## Work order:
Below are the entries. Transcribe exactly the lines from the one with "TASK | - | 6.747 |" through the one with "When HfC (Fm-3m)", ends included, and leave out all others.

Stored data
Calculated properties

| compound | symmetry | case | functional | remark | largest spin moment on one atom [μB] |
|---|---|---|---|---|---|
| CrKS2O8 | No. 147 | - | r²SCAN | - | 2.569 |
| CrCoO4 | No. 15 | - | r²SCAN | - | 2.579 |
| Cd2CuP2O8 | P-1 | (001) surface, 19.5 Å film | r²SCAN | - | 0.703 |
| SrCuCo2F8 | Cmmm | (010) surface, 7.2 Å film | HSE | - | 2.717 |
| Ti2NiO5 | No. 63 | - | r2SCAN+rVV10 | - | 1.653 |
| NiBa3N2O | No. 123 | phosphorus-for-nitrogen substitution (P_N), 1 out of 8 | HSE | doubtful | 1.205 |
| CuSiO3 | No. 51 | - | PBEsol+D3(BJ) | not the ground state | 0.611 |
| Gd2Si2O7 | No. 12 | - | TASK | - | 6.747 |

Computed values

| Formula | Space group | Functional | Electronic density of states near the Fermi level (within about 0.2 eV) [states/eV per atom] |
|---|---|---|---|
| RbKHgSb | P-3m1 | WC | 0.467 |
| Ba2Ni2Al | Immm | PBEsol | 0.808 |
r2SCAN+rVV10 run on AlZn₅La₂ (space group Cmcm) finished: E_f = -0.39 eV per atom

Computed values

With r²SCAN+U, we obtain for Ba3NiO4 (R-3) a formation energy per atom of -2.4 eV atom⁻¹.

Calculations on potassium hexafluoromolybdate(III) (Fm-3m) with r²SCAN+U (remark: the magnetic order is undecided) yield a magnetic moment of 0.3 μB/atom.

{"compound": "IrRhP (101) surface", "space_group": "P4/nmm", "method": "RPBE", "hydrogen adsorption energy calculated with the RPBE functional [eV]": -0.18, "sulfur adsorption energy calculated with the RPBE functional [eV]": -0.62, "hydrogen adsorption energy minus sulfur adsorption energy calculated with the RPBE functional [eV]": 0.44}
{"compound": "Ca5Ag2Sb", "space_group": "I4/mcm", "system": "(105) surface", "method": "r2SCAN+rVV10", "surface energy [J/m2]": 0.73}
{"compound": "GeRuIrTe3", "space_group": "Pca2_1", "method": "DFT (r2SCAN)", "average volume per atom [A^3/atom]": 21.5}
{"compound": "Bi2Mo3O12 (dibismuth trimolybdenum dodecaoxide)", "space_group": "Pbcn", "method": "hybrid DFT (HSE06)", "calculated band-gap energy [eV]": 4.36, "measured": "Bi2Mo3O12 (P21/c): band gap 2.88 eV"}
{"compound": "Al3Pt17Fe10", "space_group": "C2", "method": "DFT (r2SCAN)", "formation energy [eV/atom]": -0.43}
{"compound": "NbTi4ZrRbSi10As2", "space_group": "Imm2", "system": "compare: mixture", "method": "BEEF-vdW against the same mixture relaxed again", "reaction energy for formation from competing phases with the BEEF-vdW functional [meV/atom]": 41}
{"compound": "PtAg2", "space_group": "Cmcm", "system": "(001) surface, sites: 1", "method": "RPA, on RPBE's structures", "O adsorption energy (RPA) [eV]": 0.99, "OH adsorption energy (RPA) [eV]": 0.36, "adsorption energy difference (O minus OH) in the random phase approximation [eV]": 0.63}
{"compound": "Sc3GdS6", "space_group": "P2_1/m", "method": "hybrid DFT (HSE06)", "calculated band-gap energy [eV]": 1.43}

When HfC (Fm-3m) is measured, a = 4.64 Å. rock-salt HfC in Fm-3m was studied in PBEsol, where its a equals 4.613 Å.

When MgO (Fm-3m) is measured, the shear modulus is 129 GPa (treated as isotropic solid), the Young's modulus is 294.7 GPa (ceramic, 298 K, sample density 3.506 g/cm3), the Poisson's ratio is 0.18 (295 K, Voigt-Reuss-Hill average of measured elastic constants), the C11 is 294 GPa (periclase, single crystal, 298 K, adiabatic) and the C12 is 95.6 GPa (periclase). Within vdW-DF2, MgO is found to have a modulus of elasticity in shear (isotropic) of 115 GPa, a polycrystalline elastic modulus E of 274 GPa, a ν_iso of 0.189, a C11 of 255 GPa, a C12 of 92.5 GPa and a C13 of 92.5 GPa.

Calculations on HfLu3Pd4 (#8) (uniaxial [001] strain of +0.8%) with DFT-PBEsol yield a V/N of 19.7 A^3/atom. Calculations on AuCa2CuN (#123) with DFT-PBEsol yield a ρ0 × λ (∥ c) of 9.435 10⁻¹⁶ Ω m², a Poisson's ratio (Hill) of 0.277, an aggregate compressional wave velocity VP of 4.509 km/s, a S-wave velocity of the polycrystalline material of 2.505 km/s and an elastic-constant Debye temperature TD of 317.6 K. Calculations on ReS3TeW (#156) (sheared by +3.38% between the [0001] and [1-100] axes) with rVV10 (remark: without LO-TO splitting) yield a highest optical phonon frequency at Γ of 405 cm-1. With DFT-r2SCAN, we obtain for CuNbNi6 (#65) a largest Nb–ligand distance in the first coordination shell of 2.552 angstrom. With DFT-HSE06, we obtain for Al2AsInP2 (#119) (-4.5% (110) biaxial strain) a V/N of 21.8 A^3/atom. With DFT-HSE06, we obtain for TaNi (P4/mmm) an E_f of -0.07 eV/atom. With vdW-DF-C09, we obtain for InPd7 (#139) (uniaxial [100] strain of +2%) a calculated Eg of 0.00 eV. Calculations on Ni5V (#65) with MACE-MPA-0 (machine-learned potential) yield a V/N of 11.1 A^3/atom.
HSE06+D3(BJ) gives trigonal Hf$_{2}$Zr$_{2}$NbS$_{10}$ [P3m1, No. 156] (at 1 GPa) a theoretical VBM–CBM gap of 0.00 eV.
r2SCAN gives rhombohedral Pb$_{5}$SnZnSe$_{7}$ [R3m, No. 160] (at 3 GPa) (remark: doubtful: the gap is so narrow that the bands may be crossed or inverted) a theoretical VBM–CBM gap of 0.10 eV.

## Your response:
| Gd2Si2O7 | No. 12 | - | TASK | - | 6.747 |

Computed values

| Formula | Space group | Functional | Electronic density of states near the Fermi level (within about 0.2 eV) [states/eV per atom] |
|---|---|---|---|
| RbKHgSb | P-3m1 | WC | 0.467 |
| Ba2Ni2Al | Immm | PBEsol | 0.808 |
r2SCAN+rVV10 run on AlZn₅La₂ (space group Cmcm) finished: E_f = -0.39 eV per atom

Computed values

With r²SCAN+U, we obtain for Ba3NiO4 (R-3) a formation energy per atom of -2.4 eV atom⁻¹.

Calculations on potassium hexafluoromolybdate(III) (Fm-3m) with r²SCAN+U (remark: the magnetic order is undecided) yield a magnetic moment of 0.3 μB/atom.

{"compound": "IrRhP (101) surface", "space_group": "P4/nmm", "method": "RPBE", "hydrogen adsorption energy calculated with the RPBE functional [eV]": -0.18, "sulfur adsorption energy calculated with the RPBE functional [eV]": -0.62, "hydrogen adsorption energy minus sulfur adsorption energy calculated with the RPBE functional [eV]": 0.44}
{"compound": "Ca5Ag2Sb", "space_group": "I4/mcm", "system": "(105) surface", "method": "r2SCAN+rVV10", "surface energy [J/m2]": 0.73}
{"compound": "GeRuIrTe3", "space_group": "Pca2_1", "method": "DFT (r2SCAN)", "average volume per atom [A^3/atom]": 21.5}
{"compound": "Bi2Mo3O12 (dibismuth trimolybdenum dodecaoxide)", "space_group": "Pbcn", "method": "hybrid DFT (HSE06)", "calculated band-gap energy [eV]": 4.36, "measured": "Bi2Mo3O12 (P21/c): band gap 2.88 eV"}
{"compound": "Al3Pt17Fe10", "space_group": "C2", "method": "DFT (r2SCAN)", "formation energy [eV/atom]": -0.43}
{"compound": "NbTi4ZrRbSi10As2", "space_group": "Imm2", "system": "compare: mixture", "method": "BEEF-vdW against the same mixture relaxed again", "reaction energy for formation from competing phases with the BEEF-vdW functional [meV/atom]": 41}
{"compound": "PtAg2", "space_group": "Cmcm", "system": "(001) surface, sites: 1", "method": "RPA, on RPBE's structures", "O adsorption energy (RPA) [eV]": 0.99, "OH adsorption energy (RPA) [eV]": 0.36, "adsorption energy difference (O minus OH) in the random phase approximation [eV]": 0.63}
{"compound": "Sc3GdS6", "space_group": "P2_1/m", "method": "hybrid DFT (HSE06)", "calculated band-gap energy [eV]": 1.43}

When HfC (Fm-3m) is measured, a = 4.64 Å. rock-salt HfC in Fm-3m was studied in PBEsol, where its a equals 4.613 Å.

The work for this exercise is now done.